Dilution of education system in India
The increasing number of seats and decreasing the course load is leading to the dilution of education in India
Over the years, several changes have been made to the system of education in India. In the past, the government has brought about several polices to ensure increased literacy among all its citizens. Initiatives like the Right To Education (RTE), mid-day meal scheme, free education for girls, etc. have attempted to work on the concern of education.
Education assessment system
It is noteworthy that the number of private schools and boards are going up. Even in residential areas, there are several private schools that are established. Earlier, the 10th grade board exams were an essential part of every student’s life. It marked a coming of age, and heralded several changes, such as specialization in a particular branch of studies, end of school life for some, etc.
In 2011, the CBSE board made the decision to abolish the 10th board exams, instead choosing to hold a Continuous and Comprehensive Evaluation (CCE). The CCE provided for a year long evaluation of the student’s academic progress, taking into account internal exams, tests, assignments and projects.
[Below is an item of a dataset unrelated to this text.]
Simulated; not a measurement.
{"formula": "C22H32N12O10Zn", "space_group": "P-1", "property": "Bader charges", "method": {"name": "r²SCAN+rVV10, with Bader's analysis of the density", "program": "our DFT code", "known_error": "In our tests on over 100 crystals, our DFT code's and VASP's mean charges of an element differed by 0.01 e in the median, and by about 0.3 e at most, in perchlorates, where our DFT code's match a calculation with all the electrons."}, "notes": ["Sites are numbered by element in the order of the structure's list, and are given only where an element's atoms differ by 0.05 e or more.", "A Bader charge is not an oxidation state: in a salt it's usually smaller, and in an alloy it also counts how the atoms share the space.", "Our own script averages the atoms' charges, and gives any maximum of the density on a bond between two like atoms of a non-metal or metalloid to those atoms.", "The remaining notes are on the crystal's structure and ground state.", "In a crystal of molecules, the gap in r²SCAN+rVV10 was typically 35 to 45% narrower than by G₀W₀ in our tests."], "values": {"mean_charges_e": {"Zn": 1.47, "C": 0.59, "O": -1.26, "N": -0.92, "H": 0.29}, "charges_of_unlike_sites_e": {"C1": 0.32, "C2": 0.56, "C3": 1.43, "C4": -0.03, "C5": 0.55, "C6": 0.5, "C7": 0.32, "C8": 1.93, "C9": -0.01, "C10": -0.03, "C11": 1.0, "N1": -1.33, "N2": -1.24, "N3": -0.7, "N4": -0.77, "N5": -0.17, "N6": -1.33, "H1": 0.07, "H2": 0.07, "H3": 0.08, "H4": 0.64, "H5": 0.62, "H6": 0.06, "H7": 0.63, "H8": 0.64, "H9": 0.12, "H10": 0.08, "H11": 0.64, "H12": 0.06, "H13": 0.06, "H14": 0.64, "H15": 0.08, "H16": 0.1}, "mean_basin_volumes_Å3": {"Zn": 8.7, "C": 8.4, "O": 16.7, "N": 13.0, "H": 4.4}}, "structure": {"cell": {"a": 8.368, "b": 8.742, "c": 10.787, "alpha": 110.33, "beta": 107.41, "gamma": 102.51}, "sites": [["Zn", "1a", 0, 0, 0], ["C", "2i", 0.0679, 0.2839, 0.4528], ["C", "2i", 0.1149, 0.4951, 0.887], ["C", "2i", 0.1831, 0.1688, 0.6241], ["C", "2i", 0.2556, 0.4598, 0.9639], ["C", "2i", 0.289, 0.6401, 0.8068], ["C", "2i", 0.3325, 0.1309, 0.6933], ["C", "2i", 0.3311, 0.7339, 0.4481], ["C", "2i", 0.362, 0.2633, 0.4976], ["C", "2i", 0.4226, 0.5168, 0.9599], ["C", "2i", 0.4362, 0.6067, 0.876], ["C", "2i", 0.4866, 0.1641, 0.6684], ["O", "2i", 0.0426, 0.1485, 0.6419], ["O", "2i", 0.072, 0.9245, 0.1674], ["O", "2i", 0.1219, 0.2662, 0.1551], ["O", "2i", 0.2405, 0.011, 0.9877], ["O", "2i", 0.3695, 0.3161, 0.4073], ["N", "2i", 0.1294, 0.5858, 0.8113], ["N", "2i", 0.2107, 0.2367, 0.5289], ["N", "2i", 0.3596, 0.0626, 0.7895], ["N", "2i", 0.396, 0.8827, 0.2522], ["N", "2i", 0.4787, 0.9441, 0.1799], ["N", "2i", 0.5036, 0.2299, 0.5734], ["H", "2i", -0.017, 0.4478, 0.8858], ["H", "2i", 0.0062, 0.8141, 0.6597], ["H", "2i", 0.0213, 0.7091, 0.4919], ["H", "2i", 0.0074, 0.898, 0.2238], ["H", "2i", 0.0311, 0.3124, 0.1789], ["H", "2i", 0.1263, 0.41, 0.4563], ["H", "2i", 0.1858, 0.9049, 0.2021], ["H", "2i", 0.2065, 0.2775, 0.2462], ["H", "2i", 0.2307, 0.3869, 0.0236], ["H", "2i", 0.2633, 0.8195, 0.4235], ["H", "2i", 0.2756, 0.0272, 0.912], ["H", "2i", 0.2432, 0.5981, 0.3762], ["H", "2i", 0.3002, 0.7162, 0.7468], ["H", "2i", 0.3364, 0.9904, 0.0524], ["H", "2i", 0.3649, 0.7577, 0.5603], ["H", "2i", 0.4396, 0.3443, 0.1332]], "relaxed_in": "r²SCAN+rVV10", "starting_structure": "a measured one from the Crystallography Open Database"}, "ground_state": {"method": "r²SCAN+rVV10", "program": "our DFT code", "energy_above_hull_meV_per_atom": 180, "magnetic_order": "none"}, "notes_on_the_results": {"notes": ["The remaining notes are on the crystal's structure and ground state.", "Its volume ends 5% smaller than in the measured structure from which it began. The calculation leaves out thermal and zero-point expansion."]}, "run_times": {"this_property": ["Our DFT code, r²SCAN+rVV10 single point with Bader charges (77 atoms, 80 k-points): 78 s on 16 vCPUs (Intel Xeon)."]}}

While the CCE was established to reduce the burden of exams and stress on the students, it might not have been a good move. Once a student completes school, for higher studies both in India and abroad, a student has to face several competitive exams. The stress and pressure here is much higher, as the competition is very stiff. Therefore, it is essential to prepare a student for such challenges by giving them practice of exams.
With the CCE program, the course load is also decreased, as the student need not study the entire portions for the final exams. This can bring about a laid-back attitude and a lack of seriousness in the student. The flaw in the education system cannot be corrected by removing the board exams. In spite of this change, the thrust is still on earning high marks. The attitude has to be changed to focusing on learning instead.
The problem aggravates when Indian students go to foreign universities to pursue education. They are not sufficiently equipped to deal with the challenges there, and need to work extra hard to catch up with their peers.
The education system in India has not changed much since the time of Macaulay, who introduced an India-specific system to suit the British needs. We have to rethink the present curriculum, and bring about a gradual change from the roots. For this purpose, we (the government) need to employ a group of experienced educationists. We must make sure that the change will equip youngsters to face educational challenges. It should also encourage the spirit of curiosity.